Several other sub-series of Mario video games, especially those inspired from sports, have been released. The Mario Kart franchise, which began with Super Mario Kart for the Super Nintendo Entertainment System in 1992, is currently the most successful and longest-running kart racing franchise.[41] Other Mario sports games include the Camelot-developed series Mario Golf and Mario Tennis, and, respectively, the baseball and soccer games Mario Superstar Baseball and Super Mario Strikers. In 1999, Hudson Soft developed the Mario Party series, which began on the Nintendo 64. The games revolve around a set of minigames and are playable with up to four players. Mario & Sonic at the Olympic Games, released for both Nintendo DS and Wii, is a collection of 24 events based on the 2008 Summer Olympic Games from Beijing, in which characters from Sega's Sonic the Hedgehog series compete with Mario characters. This was followed in 2009 by Mario & Sonic at the Olympic Winter Games on both systems, based on the 2010 Winter Olympics in Vancouver. Two more sports games for the Wii was released in 2011, Mario Sports Mix and the third Mario & Sonic game, Mario & Sonic at the London 2012 Olympic Games while the latter was released for the Nintendo 3DS in February 2012, which is based on the 2012 Summer Olympics in London. The fourth edition of the Mario & Sonic series for the Wii U is called Mario & Sonic at the Sochi 2014 Olympic Winter Games, which is based on the 2014 Winter Olympics in Sochi. A fifth title, Mario & Sonic at the Rio 2016 Olympic Games which is based on the 2016 Summer Olympics in Rio de Janeiro, will be released in 2016 for the Nintendo 3DS, Wii U and Arcade.

In other media Edit

Apart from his platformer and spin-off game appearances, Mario has made guest appearances in non-Mario games, such as Mike Tyson's Punch-Out!!, where Mario is a referee.[42] Mario has also appeared as a playable character in NBA Street V3[43] and SSX on Tour,[44] both by Electronic Arts. He makes cameo appearances in both The Legend of Zelda: A Link to the Past and The Legend of Zelda: Ocarina of Time as a portrait, and in Metal Gear Solid: The Twin Snakes, he appears as a small statue.

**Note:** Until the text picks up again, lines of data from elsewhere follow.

Relaxed structures: TiAg

Films of TiAg with (110) faces were cut to different thicknesses. Each has the bulk's composition, and bare surfaces. Indices refer to the conventional cell of the ordered crystal (P4/nmm). On the cubic axes of the simpler crystal in which Ti and Ag aren't told apart, (110) is of the type {100}. The in-plane lattice was held at the bulk's, and all atoms relaxed.

TiAg (P4/nmm), relaxed in PBEsol (Quantum ESPRESSO):
{"group": "P4/nmm", "origin": 2, "cell": {"a": 2.876, "c": 8.026}, "sites": [["Ag", "2c", 0.25, 0.25, 0.373], ["Ti", "2c", 0.25, 0.25, 0.8831]]}

TiAg (P4/nmm), relaxed in LDA (CP2K):
{"group": "P4/nmm", "origin": 2, "cell": {"a": 2.848, "c": 7.972}, "sites": [["Ag", "2c", 0.25, 0.25, 0.3722], ["Ti", "2c", 0.25, 0.25, 0.8829]]}

The (110) surface of TiAg (P4/nmm), 4.1 Å film, relaxed in PBEsol (Quantum ESPRESSO):
8
Lattice="8.0285 0 0 0 4.0666 0 0 0 15.0314" pbc="T T F"
Ag 5.019 1.017 6.521
Ag 3.01 3.05 6.521
Ti 0.976 1.017 6.609
Ti 7.052 3.05 6.609
Ti 7.052 1.017 8.422
Ti 0.976 3.05 8.422
Ag 3.01 1.017 8.51
Ag 5.019 3.05 8.51

The (110) surface of TiAg (P4/nmm), 4.1 Å film, relaxed in LDA (CP2K):
8
Lattice="7.9725 0 0 0 4.0285 0 0 0 15.0314" pbc="T T F"
Ag 4.99 1.007 6.53
Ag 2.983 3.021 6.53
Ti 0.969 1.007 6.614
Ti 7.003 3.021 6.614
Ti 7.003 1.007 8.418
Ti 0.969 3.021 8.418
Ag 2.983 1.007 8.501
Ag 4.99 3.021 8.501

The (110) surface of TiAg (P4/nmm), 6.1 Å film, relaxed in PBEsol (Quantum ESPRESSO):
12
Lattice="8.0285 0 0 0 4.0666 0 0 0 17.0628" pbc="T T F"
Ag 5.038 1.017 6.484
Ag 2.99 3.05 6.484
Ti 0.996 1.017 6.675
Ti 7.032 3.05 6.675
Ag 3.059 1.017 8.531
Ti 7.048 1.017 8.531
Ti 0.981 3.05 8.531
Ag 4.969 3.05 8.531
Ti 0.996 1.017 10.387
Ti 7.032 3.05 10.387
Ag 5.038 1.017 10.579
Ag 2.99 3.05 10.579

The (110) surface of TiAg (P4/nmm), 6.1 Å film, relaxed in LDA (CP2K):
12
Lattice="7.9725 0 0 0 4.0285 0 0 0 17.0628" pbc="T T F"
Ag 5.007 1.007 6.504
Ag 2.965 3.021 6.504
Ti 0.989 1.007 6.693
Ti 6.983 3.021 6.693
Ag 3.032 1.007 8.531
Ti 6.991 1.007 8.531
Ti 0.981 3.021 8.531
Ag 4.94 3.021 8.531
Ti 0.989 1.007 10.37
Ti 6.983 3.021 10.37
Ag 5.007 1.007 10.559
Ag 2.965 3.021 10.559

The (110) surface of TiAg (P4/nmm), 8.1 Å film, relaxed in PBEsol (Quantum ESPRESSO):
16
Lattice="8.0285 0 0 0 4.0666 0 0 0 19.0942" pbc="T T F"
Ag 5.036 1.017 6.505
Ag 2.992 3.05 6.505
Ti 0.987 1.017 6.606
Ti 7.042 3.05 6.606
Ag 3.007 1.017 8.527
Ti 7.083 1.017 8.511
Ti 0.945 3.05 8.511
Ag 5.021 3.05 8.527
Ti 0.945 1.017 10.583
Ag 5.021 1.017 10.567
Ag 3.007 3.05 10.567
Ti 7.083 3.05 10.583
Ti 7.042 1.017 12.489
Ti 0.987 3.05 12.489
Ag 2.992 1.017 12.589
Ag 5.036 3.05 12.589

The (110) surface of TiAg (P4/nmm), 8.1 Å film, relaxed in LDA (CP2K):
16
Lattice="7.9725 0 0 0 4.0285 0 0 0 19.0942" pbc="T T F"
Ag 5.007 1.007 6.536
Ag 2.966 3.021 6.536
Ti 0.978 1.007 6.632
Ti 6.995 3.021 6.632
Ag 2.981 1.007 8.537
Ti 7.031 1.007 8.523
Ti 0.942 3.021 8.523
Ag 4.992 3.021 8.537
Ti 0.942 1.007 10.571
Ag 4.992 1.007 10.557
Ag 2.981 3.021 10.557
Ti 7.031 3.021 10.571
Ti 6.995 1.007 12.462
Ti 0.978 3.021 12.462
Ag 2.966 1.007 12.558
Ag 5.007 3.021 12.558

Mario has appeared in every game of the Super Smash Bros.[45] and has retained his balanced abilities even when fighting characters from other series.[46] The game also includes other Mario characters, items, and stages. Mario's alter egos Dr. Mario and Metal Mario have made series appearances as well.

Television Edit

The first appearance of Mario in other media than games was Saturday Supercade, an animated television series produced by Ruby-Spears Productions in 1983. Each episode was composed of several shorter segments featuring video game characters from the Golden age of video arcade games. Mario (voiced by Peter Cullen) appeared in Donkey Kong segments where he and Pauline would try to recapture Donkey Kong.

Mario starred in The Super Mario Bros. Super Show! produced by DiC Entertainment. The television show starred "Captain" Lou Albano as Mario in the cartoon and live-action parts of the show.

Mario starred in The Adventures of Super Mario Bros. 3 and Super Mario World voiced by Walker Boone.

Film Edit

Mario appeared in the live-action film Super Mario Bros. that starred Bob Hoskins as Mario, a plumber who finds himself in an alternate universe (in which dinosaurs rule) where he must save the Earth from invasion. The film was a huge flop at the box office.[47]

Outside the original games, television shows, and film, Mario has influenced the creation of a line of licensed merchandise and has appeared in popular culture. The Nintendo Comics System series, along with the Nintendo Adventure Books, were created due to Mario as well.[citation needed]

Mario was planned to make an appearance in Wreck-It Ralph, but director Rich Moore wanted his presence to be organic and not forced. Though Mario was referenced by Fix-It Felix Jr. when Fix-It Felix Jr. thought that Mario arrived fashionably late to the party celebrating the game's anniversary when it was actually Wreck-It Ralph that arrived. Rich Moore confirmed that Mario will appear in the sequel which is currently in development.[48]